Jupyter + Spark as Docker Compose

- 2 mins read

Prerequisite

Make sure you have docker compose installed on your machine. I assume you have docker compose V2 but V1 should also do the job. We both know you are just as lazy as I am. So i will start with most important stuff:

How to run

1. Create compose.yml file and add content bellow

vim compose.yml

compose.yml :

services:
  spark-scala-notebook:
    build:
      context: .
      dockerfile: Dockerfile
      args:
        NB_UID: 1000
        NB_GID: 1000
    image: spark-scala-notebook:latest
    ports:
      - "8888:8888"
    environment:
      - JUPYTER_TOKEN=
    volumes:
      - ./work:/home/jovyan/work
    user: root
    command: >
      bash -c "
        chown -R jovyan:users /home/jovyan/work &&
        start-notebook.sh --NotebookApp.token=''
      "
    networks:
      - spark_network

networks:
  spark_network:
    driver: bridge

2. Compose it

execute the following command in the same file you created your compose.yml file

docker compose up

3. Start using Jupyter

notebook will be available at localhost:8888 link


About compose file

Good to know:

After work you can compose down this container with this command:

docker compose down 

All your notebooks are stored in work directory.
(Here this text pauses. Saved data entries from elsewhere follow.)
{"compound": "bond-breaking step that turns adsorbed CoH(PF2) into adsorbed Co(PF2) plus hydrogen adatom on Al/Co-terminated CoAl(110)", "method": "rev-vdW-DF2", "remark": "this method puts whole depositions too far uphill", "reaction energy with each species adsorbed separately [eV]": -0.05}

First-principles data

* HgCd2Se3 [Cc]: r²SCAN with spin–orbit coupling (remark: The undoped crystal's own electrons and holes change the coefficient by 10 μV/K or more up to 10¹⁸ per cm³ at 600 K and up to 10¹⁹ at 900 K, and the second set's often at heavier doping and lower temperature too. Those values, of which some even have their sign reversed, hang on the gap, and on giving electrons and holes the same relaxation time. r2SCAN usually makes a gap too narrow. HSE06 gives these bands a gap of 0.81 eV) smallest eigenvalue of the σ/τ tensor at zero doping and 300 K 0.0010 ×10¹⁸ per Ω m s, smallest eigenvalue of the σ/τ tensor at zero doping and 600 K 0.097 ×10¹⁸ per Ω m s, smallest eigenvalue of the σ/τ tensor at zero doping and 900 K 0.53 ×10¹⁸ per Ω m s
* Ta2Ru3Sn2 [R3m]: DFT (r2SCAN) single-crystal elastic constant C11 359 GPa, single-crystal elastic constant C12 153 GPa, single-crystal elastic constant C13 140 GPa, single-crystal elastic constant C33 350 GPa, single-crystal elastic constant C44 95.9 GPa, single-crystal elastic constant C14 1.3 GPa
* BaMg3TiN4 [No. 8], free carriers (electrons): r²SCAN with spin–orbit coupling thermoelectric power (TEP) at 900 K with doping of 1e+18 per cubic centimetre -788 μV K⁻¹, thermoelectric power (TEP) at 900 K with doping of 1e+19 per cubic centimetre -589 μV K⁻¹, thermoelectric power (TEP) at 900 K with doping of 1e+20 per cubic centimetre -391 μV K⁻¹, thermoelectric power (TEP) at 900 K with doping of 1e+21 per cubic centimetre -197 μV K⁻¹
* BaGa2H2 [No. 164], free carriers (electrons): HSE06 with spin–orbit coupling thermoelectric power (TEP) at 600 K with doping of 1e+18 per cubic centimetre -27 μV K⁻¹, thermoelectric power (TEP) at 600 K with doping of 1e+19 per cubic centimetre -30 μV K⁻¹, thermoelectric power (TEP) at 600 K with doping of 1e+20 per cubic centimetre -54 μV K⁻¹, thermoelectric power (TEP) at 600 K with doping of 1e+21 per cubic centimetre -43 μV K⁻¹
* LiInRh4O8 [No. 216]: DFT (r2SCAN) phonon frequency ω of the mode with the highest Raman intensity 626 cm-1, percentage of the total Raman spectral area in the strongest line 43, Raman efficiency of the strongest peak 9700 ×10⁻⁹ per cm per sr, spectrally integrated Raman efficiency (all bands) 22000 ×10⁻⁹ per cm per sr, average electronic dielectric constant 7.26
* KLiSe [P4/nmm], at 300 K: DFT (r2SCAN) frequency at 50% cumulative lattice thermal conductivity for 100 nm grains 76 cm-1, frequency at 90% cumulative lattice thermal conductivity for 100 nm grains 126 cm-1
* Sn3S4 [No. 166]: r²SCAN+rVV10 (remark: has imaginary modes) maximum imaginary frequency in the phonon spectrum (given as negative) -49 cm-1, largest phonon frequency in the Brillouin zone 287 cm-1
* Ag2ZnSiTe4 [No. 121]: r²SCAN+rVV10 average second-order on-site IFC of Ag atoms 60 N/m, average second-order on-site IFC of Zn atoms 71 N/m, average second-order on-site IFC of Si atoms 166 N/m, average second-order on-site IFC of Te atoms 120 N/m
* TaI2Cl2 [No. 71]: r²SCAN and r²SCAN+rVV10 static dielectric constant ε0 7.4
* cesium silver bismuth bromide double perovskite: r²SCAN and r²SCAN+rVV10 (remark: has imaginary modes) static dielectric constant ε0 11.3
* Ca2LaAgTe4 [P2/m]: r²SCAN+rVV10 (remark: has imaginary modes; without LO-TO splitting) maximum zone-center phonon frequency (no LO-TO splitting) 208 cm-1
* stillwellite-type PrGeBO5 [No. 144]: DFT (r2SCAN) maximum TSM electromechanical coupling k² 1.4 %, maximum e31,f of a clamped film 0.44 C m⁻², highest figure of merit for piezoelectric energy harvesting 2.1 GPa
* SrAgSF [No. 129]: r²SCAN with spin–orbit coupling thermoelectric power of the undoped crystal at 900 K -504 μV K⁻¹
* Mg6CrN5 [P63/mcm]: DFT (r2SCAN) (remark: has imaginary modes; without LO-TO splitting) maximum zone-center phonon frequency (no LO-TO splitting) 905 cm-1
* tungsten aluminum boride MAB phase, valence-band holes: HSE06 with spin–orbit coupling thermoelectric power (TEP) at 600 K with doping of 1e+18 per cubic centimetre -24 μV K⁻¹, thermoelectric power (TEP) at 600 K with doping of 1e+19 per cubic centimetre -24 μV K⁻¹, thermoelectric power (TEP) at 600 K with doping of 1e+20 per cubic centimetre -24 μV K⁻¹, thermoelectric power (TEP) at 600 K with doping of 1e+21 per cubic centimetre -15 μV K⁻¹
* KPrTe4 [No. 125], temp. 300 K: r²SCAN+rVV10 median mean free path of heat-carrying phonons 19 nm, median heat-carrier speed 1.6 km/s, median lifetime of heat-carrying phonons 11 ps
* Sr7CaRh2O12 [No. 155]: DFT (r2SCAN) 1D u_rms(Sr) at 0 K 0.039 Å, 1D u_rms(Ca) at 0 K 0.045 Å, 1D u_rms(Rh) at 0 K 0.030 Å, 1D u_rms(O) at 0 K 0.058 Å
* LiNbO3-type PbZnO3 [No. 161], temp. 300 K: DFT (r2SCAN) frequency at 50% cumulative lattice thermal conductivity 48 cm-1, frequency at 90% cumulative lattice thermal conductivity 148 cm-1
* silver sodium nitrite [No. 43]: DFT (r2SCAN) (remark: signs depend on the cell's orientation) ionic contribution to the Pockels coefficient r23 2.82 pm/V, ionic contribution to the Pockels coefficient r13 0.89 pm/V, ionic contribution to the Pockels coefficient r42 -1.42 pm/V, ionic contribution to the Pockels coefficient r33 -0.30 pm/V, ionic contribution to the Pockels coefficient r51 -1.27 pm/V
* Ag3Bi3TiSe8 [No. 166]: r²SCAN+rVV10 (remark: without LO-TO splitting) maximum zone-center phonon frequency (no LO-TO splitting) 205 cm-1
* L12 Fe3Ga [Pm-3m]: DFT (r2SCAN) average second-order on-site IFC of Fe atoms 158 N/m, average second-order on-site IFC of Ga atoms 161 N/m
* MnZrSe4 [No. 12], temp. 600 K: r²SCAN+rVV10 median mean free path of heat-carrying phonons 19 nm, median heat-carrier speed 2.2 km/s, median lifetime of heat-carrying phonons 8.2 ps
* Ba2Mg2As2O [No. 194], temp. 300 K: r²SCAN+rVV10 frequency at 50% cumulative lattice thermal conductivity for 100 nm grains 66 cm-1, frequency at 90% cumulative lattice thermal conductivity for 100 nm grains 133 cm-1
* RbPt2S3 [R-3m], at 600 K: DFT (r2SCAN) median group velocity of heat-carrying phonons along the direction of lowest thermal conductivity 1.1 km/s, median phonon lifetime (heat-carrying modes, minimum-κ direction) 10 ps
* brownmillerite-type Sr2In2O5: DFT (r2SCAN) (remark: signs depend on the cell's orientation) d15 -7.7 pC/N, d24 -1.9 pC/N, d31 -8.1 pC/N, d32 -1.2 pC/N, d33 9.5 pC/N
* LiP [P21/c], electrons: r²SCAN with spin–orbit coupling (remark: The undoped crystal's own electrons and holes change the coefficient by 10 μV/K or more up to 10¹⁸ per cm³ at 900 K, and the second set's often at heavier doping and lower temperature too. Those values hang on the gap, and on giving electrons and holes the same relaxation time. r2SCAN usually makes a gap too narrow. HSE06 gives these bands a gap of 1.49 eV) thermoelectric power (TEP) at 600 K with doping of 1e+18 per cubic centimetre -546 μV K⁻¹, thermoelectric power (TEP) at 600 K with doping of 1e+19 per cubic centimetre -352 μV K⁻¹, thermoelectric power (TEP) at 600 K with doping of 1e+20 per cubic centimetre -183 μV K⁻¹, thermoelectric power (TEP) at 600 K with doping of 1e+21 per cubic centimetre -93 μV K⁻¹
* CaMgGe [No. 62], valence-band holes: r²SCAN with spin–orbit coupling (remark: The undoped crystal's own electrons and holes change the coefficient by 10 μV/K or more up to 10¹⁸ per cm³ at 300 K, up to 10¹⁹ at 600 K and up to 10²⁰ at 900 K, and the second set's often at heavier doping and lower temperature too. Those values, of which some even have their sign reversed, hang on the gap, and on giving electrons and holes the same relaxation time. r2SCAN usually makes a gap too narrow. HSE06 gives these bands a gap of 0.27 eV) thermoelectric power (TEP) at 600 K with doping of 1e+18 per cubic centimetre 3 μV K⁻¹, thermoelectric power (TEP) at 600 K with doping of 1e+19 per cubic centimetre 117 μV K⁻¹, thermoelectric power (TEP) at 600 K with doping of 1e+20 per cubic centimetre 147 μV K⁻¹, thermoelectric power (TEP) at 600 K with doping of 1e+21 per cubic centimetre 67 μV K⁻¹
* copper gallium telluride [No. 156], free carriers (electrons): r²SCAN with spin–orbit coupling (remark: The undoped crystal's own electrons and holes change the coefficient by 10 μV/K or more up to 10²⁰ per cm³ at 300 K, up to 10²¹ at 600 K and up to 10²¹ at 900 K, and the second set's often at heavier doping and lower temperature too. Those values hang on the overlap, and on giving electrons and holes the same relaxation time. r2SCAN can close a real gap) thermoelectric power (TEP) at 600 K with doping of 1e+18 per cubic centimetre -72 μV K⁻¹, thermoelectric power (TEP) at 600 K with doping of 1e+19 per cubic centimetre -73 μV K⁻¹, thermoelectric power (TEP) at 600 K with doping of 1e+20 per cubic centimetre -82 μV K⁻¹, thermoelectric power (TEP) at 600 K with doping of 1e+21 per cubic centimetre -88 μV K⁻¹
* gallium fluoride [No. 63], temp. 600 K: DFT (r2SCAN) phonon thermal conductivity (κph) 3.0 W/m·K, lattice thermal conductivity without isotope scattering 3.0 W/m·K, κL at 100 nm grain size 2.7 W/m·K, phononic thermal diffusivity 1.0 mm²/s, isochoric heat capacity Cv 2.90 MJ/(m³ K), heat-capacity-weighted phonon–phonon linewidth in per cent of frequency 5.1
* calcium peroxide [No. 33]: DFT (r2SCAN) √⟨u_a²⟩ of Ca at 298 K 0.074 Å, Ca rms displacement from equilibrium along b, ⟨u_b²⟩^(1/2), at 298 K 0.076 Å, root-mean-square displacement of calcium along the c axis at 298 K 0.083 Å, √⟨u_a²⟩ of O at 298 K 0.091 Å, O rms displacement from equilibrium along b, ⟨u_b²⟩^(1/2), at 298 K 0.089 Å, root-mean-square displacement of oxygen along the c axis at 298 K 0.088 Å
* Sr3Ga2P4 [No. 15], free carriers (electrons): r²SCAN with spin–orbit coupling thermoelectric power (TEP) at 300 K with doping of 1e+18 per cubic centimetre -495 μV K⁻¹, thermoelectric power (TEP) at 300 K with doping of 1e+19 per cubic centimetre -304 μV K⁻¹, thermoelectric power (TEP) at 300 K with doping of 1e+20 per cubic centimetre -161 μV K⁻¹, thermoelectric power (TEP) at 300 K with doping of 1e+21 per cubic centimetre -76 μV K⁻¹
* TaRu3 [P-6m2]: PBEsol with spin–orbit coupling critical temperature Tc (Coulomb pseudopotential μ* = 0.10) 5.5 K, critical temperature Tc (Coulomb pseudopotential μ* = 0.16) 2.7 K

This directory is created when you run docker compose for the first time

Explaining weird stuff in compose.yml

NB_UID: 1000 — user ID for the notebook user.
NB_GID: 1000 — group ID for the notebook user.
command: keyword overrides the container’s default command with a shell script:

    command: >
      bash -c "
        chown -R jovyan:users /home/jovyan/work &&
        start-notebook.sh --NotebookApp.token=''
      "

First, it ensures that the work directory is owned by the jovyan user (used inside the notebook). Then, it starts the Jupyter notebook server with no token (no auth).